Using something like the overall run length would have such large variations making only the shape of the graph particularly useful (to me) less so much the values themselves.
If I was showing a chart like this to "leadership" I'd show with the overall run length. As I'd care more about them realizing the "real world" impact rather than the per unit impact. But this is written for engineers, so I'd expect it to also be focused on per unit impacts for a blog like this.
However, having said all that, I'd love to hear what your reservations are using it as a metric.
Perhaps it’s a long time inspiration from this post: https://randomascii.wordpress.com/2018/02/04/what-we-talk-ab...
I also just don’t know what to do with “1 ns per element”. The scale of 1 to 4 ns per element is remarkably imprecise. Discussing 1 to 250 million to 1 billion elements per second feels like a much wider range. Even if it’s mathematically identical.
Your graphs have a few odd spikes that weren’t deeply discussed. If it’s under 2ns per element who cares!
The logarithmic scale also made it really hard to interpret. Should have drawn clearer lines at L1/L2/L3/ram limits.
On skim I don’t think there’s anything wrong. But as presented it’s a little hard for me as an engineer to extract lessons or use this information for good (or evil).
There shouldn’t be a Linux vs Mac issue. Ignoring mmap this should be HW.
I dunno. Those are all just surface level reactions.
Agreed that the odd spikes don't matter, that's why I didn't bother discussing them; I was more interested in the data after the array got large enough that random access was actually slower. It looked like all those weird spikes were for arrays small enough to fit in cache anyways.
I agree that it could have been helpful if I'd drawn lines at L1/L2/L3/RAM limits, but I didn't do that because I don't think it's entirely clear where those lines should have been drawn. Specifically because there are two arrays.
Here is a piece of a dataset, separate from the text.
Computed values

At the r²SCAN level, AlNb₂Ta (#123) shows a density of states within about 0.2 eV of the Fermi energy of 0.596 states/eV per atom. According to vdW-DF3-opt1, Zn₃Cu₂Ni (#123) has a density of states within about 0.2 eV of the Fermi energy of 0.359 states/eV per atom. At the r²SCAN level, the (110) surface of Al₅CoRu₄ (#123) (slab thickness = 8.3 Å) shows a density of states within about 0.2 eV of the Fermi energy of 0.878 states/eV per atom. At the HSE level, the (100) surface of SrCa2Ga2 (I4/mmm) (9.7 Å film) shows a density of states within about 0.2 eV of the Fermi energy of 0.606 states/eV per atom. At the vdW-DF-C09 level, the (0001) surface of Mn2Ga2Sn (P-3m1) (9.9 Å film) shows a density of states within about 0.2 eV of the Fermi energy of 0.845 states/eV per atom, a spin polarisation of the electronic states near the Fermi level of -38.37 % and a largest on-site spin moment of 2.784 μB. According to mBEEF, the (100) surface of Zn₂AuPd₈ (#12) (slab thickness = 13.1 Å) has a density of states within about 0.2 eV of the Fermi energy of 0.810 states/eV per atom. At the AM05 level, the (112̄0) surface of AlZnHf₄N₂ (#187) (slab thickness = 6.4 Å) shows a density of states within about 0.2 eV of the Fermi energy of 0.559 states/eV per atom. According to GGA-PBEsol, the (112̄0) surface of NbLaSi₃ (#194) (slab thickness = 6.2 Å) has a density of states within about 0.2 eV of the Fermi energy of 0.610 states/eV per atom. At the GGA-PBEsol level, the (010) surface of CoRuTi₂Si₂ (#31) (slab thickness = 12.2 Å) shows a density of states within about 0.2 eV of the Fermi energy of 0.843 states/eV per atom. At the LDA (VWN) level, the (100) surface of LuPb2 (I4/mmm) (5.8 Å film) shows a density of states within about 0.2 eV of the Fermi energy of 1.063 states/eV per atom. According to HSE, the (101̄0) surface of Cu₄Ti₃Ge₂ (#189) (slab thickness = 10.6 Å) has a density of states within about 0.2 eV of the Fermi energy of 0.362 states/eV per atom. According to HSE, the (001) surface of SnZnCa (#62) (slab thickness = 15.9 Å) has a density of states within about 0.2 eV of the Fermi energy of 0.175 states/eV per atom. At the HSE level, the (010) surface of AlIn₂F₆ (#12) (slab thickness = 3.6 Å) shows a density of states within about 0.2 eV of the Fermi energy of 0.052 states/eV per atom. According to BEEF-vdW, the (100) surface of Zn₃LaSi (#107) (slab thickness = 8.3 Å) has a density of states within about 0.2 eV of the Fermi energy of 0.635 states/eV per atom. At the HSE level, the (110) surface of CuAu₅ (#123) (slab thickness = 8.1 Å) shows a density of states within about 0.2 eV of the Fermi energy of 0.252 states/eV per atom. At the HSE level, the (110) surface of Pt (platinum) (#139) (slab thickness = 16.6 Å) shows a density of states within about 0.2 eV of the Fermi energy of 0.920 states/eV per atom. According to GGA-PBEsol, the (010) surface of In₂Cu₂Sb (#12) (slab thickness = 11.5 Å) has a density of states within about 0.2 eV of the Fermi energy of 0.367 states/eV per atom. According to MS-B86bl, the (100) surface of VNbTi₂O₈ (#44) (slab thickness = 9.8 Å) has a density of states within about 0.2 eV of the Fermi energy of 0.175 states/eV per atom, a spin polarisation of the electronic states near the Fermi level of 95.46 % and a largest on-site spin moment of 2.203 μB. At the GGA-PBEsol level, a (112̄0)-cut slab of HfN (hafnium mononitride) (~8 Å thick) shows a density of states within about 0.2 eV of the Fermi energy of 0.331 states/eV per atom. At the HSE level, the (110) surface of Y3ScIn4 (P4/mmm) (7.7 Å film) shows a density of states within about 0.2 eV of the Fermi energy of 0.754 states/eV per atom. At the GGA-PBEsol level, the (11-20) surface of InSnSb (R3m) (4.2 Å film) (remark: doubtful) shows a density of states within about 0.2 eV of the Fermi energy of 0.398 states/eV per atom. According to GGA-PBEsol, a (100)-cut slab of Al₂Mo₂Ti (slab thickness of about 10 Å, indexed in the ordered cell, Al atoms nearest the surface replaced with Pt) has a density of states within about 0.2 eV of the Fermi energy of 0.970 states/eV per atom. According to LDA, the (110) surface of Pt₂La₃Si₄ (#12) (slab thickness = 7.8 Å) has a density of states within about 0.2 eV of the Fermi energy of 0.679 states/eV per atom. At the HSE level, CoFeTe₄ (#10) shows a density of states within about 0.2 eV of the Fermi energy of 0.286 states/eV per atom, a spin polarisation of the electronic states near the Fermi level of 9.04 % and a largest on-site spin moment of 2.824 μB.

Should the line show just where the floating-point array is small enough to fit in cache, or where both arrays together are?
Not sure I quite follow what you're saying about mmap on Linux vs Mac; only one of the three sets of experiments used mmap, and the third was explicitly to try to tease out that effect. Especially for the first experiment, I agree that there should be no difference for arrays small enough to fit in RAM, since the whole file gets read into memory first.
> Random access from the cache is remarkably quick. It's comparable to sequential RAM performance
That's actually expected once you think about it, it's a natural consequence of prefetching.
Lots of things are expected when you deeply understand a complex system and think about it. But, like, not everyone knows the system that deeply nor have they thought about it!